As 1941 begins, the United States is coming to terms with the fact that Europe is at War. In his State of the Union Address on Jan 6, President Roosevelt introduces the concept of the “Four Freedoms” which the Allied Nations are fighting to defend, and he salutes the efforts of those who stand up to aggression to keep War out of our hemisphere. (Incidentally, on this day the keel of the battleship USS Missouri was laid.)
On the 21 and 22 of January, Elmer Davis reports on the British Victory Tobruk in North Africa. As part of Operation Compass, the battle was part of the first major Allied operation in Western Africa and a complete success. The Lend-Lease Act had been introduced before Congress on Jan 10, and on Jan 23, Elmer Davis reported Charles Lindberg's opposition to it.
On Feb 9, Winston Churchill speaks over the radio in a world-wide broadcast where he tells the American people “give us the tools, and we will finish the job”, speaking about the fight against Fascism.
On Mar 9, Edward R. Murrow reports on the coming of spring to England after a winter which included the Blitz. The report comes on the day after the Lend-Lease Act was passed by Congress, but Murrow is cautious with his optimism.
On May 3, we hear Whirlaway winning the Kentucky Derby, and at March Field in California, Bob Hope performs his first show for the USO.
From the sinking of the HMS Hood on May 24 until the end of the month we hear reports on the battleship Bismarck until it is sunk by the Royal Navy. On June 22, the Nazi's launch what would be considered their biggest mistake of the War, Operation Barbarossa, the invasion of Russia. In our collection, we hear the initial reports from Prime Minister Churchill.
In August, Roosevelt and Churchill met secretly aboard ship off Newfoundland to draft the Atlantic Charter, the agreement which would eventually shape the post-war world. Churchill reported on the Conference over the BBC on August 24.
On August 31, The Great Gildersleeve, starring Howard Peary, debuts.
On September 11, Charles Lindberg speaks at the America First Rally in Des Moines and accuses “the British, the Jewish and the Roosevelt Administration” of leading America towards war. Popular support for Lindberg begins to evaporate almost immediately.

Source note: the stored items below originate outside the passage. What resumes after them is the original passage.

Crystal record: Na2AcScSe4 (P2/m)

This crystal was built from Na2AcYSe4 (P2/m) by replacing Y by Sc.

How was it computed?
Our DFT code relaxed the cell in r2SCAN, with our DFT code's soft PAW datasets, plane waves to 590 eV, Gaussian smearing of 0.02 eV. That geometry also served for the hybrid HSE06 (VASP). A copy was also relaxed with PBEsol (our DFT code) and the machine-learned potential SevenNet-0.

Computing times, on virtual CPUs of a shared AMD EPYC server
Method | k-points | One run
r2SCAN (our DFT code) | 4×6×4 | 1.7 min on 1 CPU
PBEsol (our DFT code) | 4×6×4 | 70 s on 1 CPU
r2SCAN+SOC (our DFT code) | 4×6×4 | 2.5 min on 2 CPUs
mTASK (VASP) | 4×6×4 | not given
HSE06 (VASP) | 2×3×2 | not given
DD-RSH-CAM (our DFT code) | 2×3×2 | 2 min on 1 CPU
SevenNet-0 | n/a | under 1 s on 1 CPU
One run is the wall time to compute the 8-atom cell from scratch, at fixed geometry with those k-points, plus any analysis of its bands, orbitals and charges, which differs between methods. One run of DD-RSH-CAM (our DFT code) leaves out the run for its permittivity.

Spin-orbit coupling is left out of the properties listed below, though the crystal holds Ac.

What does the calculation predict?
Property | Method and value
Band gap (eV) | r2SCAN gives 2.01, HSE06 gives 2.58, PBEsol gives 1.57
Formation energy (eV/atom) | r2SCAN gives −1.868, PBEsol gives −1.589, SevenNet-0 gives −1.630
Volume per atom (Å³) | r2SCAN gives 26.95, PBEsol gives 26.21, SevenNet-0 gives 27.52
Mean static permittivity | r2SCAN gives 20.1, PBEsol gives 20.9
Bulk modulus (GPa) | PBEsol gives 39, SevenNet-0 gives 36
Harmonic-mean hole mass (m_e) | r2SCAN gives 0.52, PBEsol gives 0.44

In r2SCAN the gap is direct; the valence edge is mainly Se p; the conduction edge is mainly Sc d.

What is known of its stability?
At 0 K, r2SCAN finds no imaginary vibration at the zone centre.

Where are the atoms?
The crystal is monoclinic (P2/m). Its primitive cell in fractional coordinates:
a, b, c = 7.362, 4.224, 7.353 Å; α, β, γ = 90°, 109.44°, 90°
Na 0 0 0
Na 0 0.5 0.5
Se 0.2751 0 0.7827
Se 0.7249 0 0.2173
Se 0.2622 0.5 0.2223
Se 0.7378 0.5 0.7777
Sc 0.5 0.5 0
Ac 0.5 0 0.5

Na has 6 Se at 2.96 to 3.24 Å; Ac has 6 Se at 3.05 to 3.06 Å; Sc has 6 Se at 2.76 to 2.83 Å.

Crystal record: Rb3Mn2VO8 (P-3m1)

The starting structure is that of K3V3O8 (P-3m1), with the V on one of its sites replaced by Mn, and K replaced by Rb.

VASP relaxed the atoms and the lattice in PBE+U, with PBE PAW potentials (O, V_pv, Mn_pv, Rb_sv), a 520 eV cutoff, Gaussian smearing of 0.05 eV, U = 3.25 eV on V d, U = 3.9 eV on Mn d and 5×5×3 k-points along the computed cell's own vectors. r2SCAN was run once at that geometry, with no U, from the same starting spins. The spins are collinear and spin–orbit coupling is left out, so no moment has an orbital part. An atom's moment is the part within a sphere round it, so the atoms' moments needn't add up to the cell's. In a test, such moments on V to Ni lay typically 0.2 to 0.4 μB from measured ordered moments. In a test, a search of spin orders like the one below ended with antiparallel spins for three in four known antiferromagnets, and with parallel ones for seven in eight ferromagnets.

Computing times, on virtual CPUs of a shared Intel Xeon server
Method | k-points | Work | Runs | Total CPU time
PBE+U (VASP) | 5×5×3 | 1 cell of 14 atoms, relaxed | 14 | 4.2 h
r2SCAN (VASP) | 5×5×3 | 1 cell of 14 atoms, fixed geometry | 1 | 15 min
A total includes any relaxation, mostly from another method's geometry, and further runs for band edges, spin states, other properties or references, whose cells and meshes can differ.

A machine-learned potential finds that the relaxed structure, once disturbed, distorts and gains about 148 meV per atom or more. In a metal, r2SCAN tends to overstate moments. The PBE+U formation energy is against the pure elements, each relaxed by the same method but with no U on V or Mn. It includes the fitted corrections of Wang et al. (2021) that the Materials Project uses: −0.687 eV for each O, −1.700 eV for each V and −1.668 eV for each Mn. In a test on known compounds, such values lay typically 0.05 eV per atom from measured enthalpies, and over 0.18 in one case of ten. It doesn't show whether the crystal is stable against other compounds.

The crystal is trigonal (P-3m1). Its 14-atom cell in JSON:
{"lattice_angstrom": [[5.7324, 0.0, 0.0], [-2.8662, 4.9644, 0.0], [0.0, 0.0, 7.9691]], "species": ["O", "O", "O", "O", "O", "O", "O", "O", "V", "Mn", "Mn", "Rb", "Rb", "Rb"], "fractional": [[0.3333, 0.6667, 0.9251], [0.6667, 0.3333, 0.0749], [0.3172, 0.1586, 0.3609], [0.8414, 0.1586, 0.3609], [0.8414, 0.6828, 0.3609], [0.1586, 0.3172, 0.6391], [0.1586, 0.8414, 0.6391], [0.6828, 0.8414, 0.6391], [0.0, 0.0, 0.5], [0.3333, 0.6667, 0.7128], [0.6667, 0.3333, 0.2872], [0.0, 0.0, 0.0], [0.3333, 0.6667, 0.2743], [0.6667, 0.3333, 0.7257]]}

Spin moments in μB, in the same order of atoms:
PBE+U: −0.13 −0.13 −0.09 −0.09 −0.09 −0.09 −0.09 −0.09 0.68 2.99 2.99 0.00 0.00 0.00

As War swirls throughout the world, it becomes increasingly obvious that America will become involved. The Oct 19 edition of Jergen's Journal, with Walter Winchell, tells of Nazi tanks approaching Moscow and reports the names of 10 American Sailors who are missing after the USS Kearny was torpedoed by a U-boat off Reykjavik. They were the first American military casualties of the war. Winchell ends the broadcast by admonishing Americans that we must first defeat the defeatists at home.
On Nov 11, NBC News reported the sinking of the British aircraft carrier, the HMS Ark Royal.
For most of us, the defining event of 1941 comes near the end of the tumultuous year, the Dec 7 attack on Pearl Harbor. On Dec 5, we hear Senator Tom Connelly of Texas warning Japan against aggression. The CBS World News Today, for Dec 6, reports London's reaction to the apparent breakdown of relations between the US and the Empire of Japan. The Chinese ambassador encourages the free nations to react should Japan “pounce” on another and Britain reacts with amusement over Japanese anger that their proposals to President Roosevelt are published in the newspapers. In the same broadcast, there is a report from Manila, which is “the center of a circle of tension extending 1500 miles”. In Washington, a diplomatic waiting game continues.
Our December 7 coverage includes some of the first programs to be interrupted by news bulletins of the attack through the West Coast blackout warning from KIRO in Seattle through the declaration of war, the Day of Infamy speech, in congress on Dec 8.
The War will dominate the radio news for the next few years.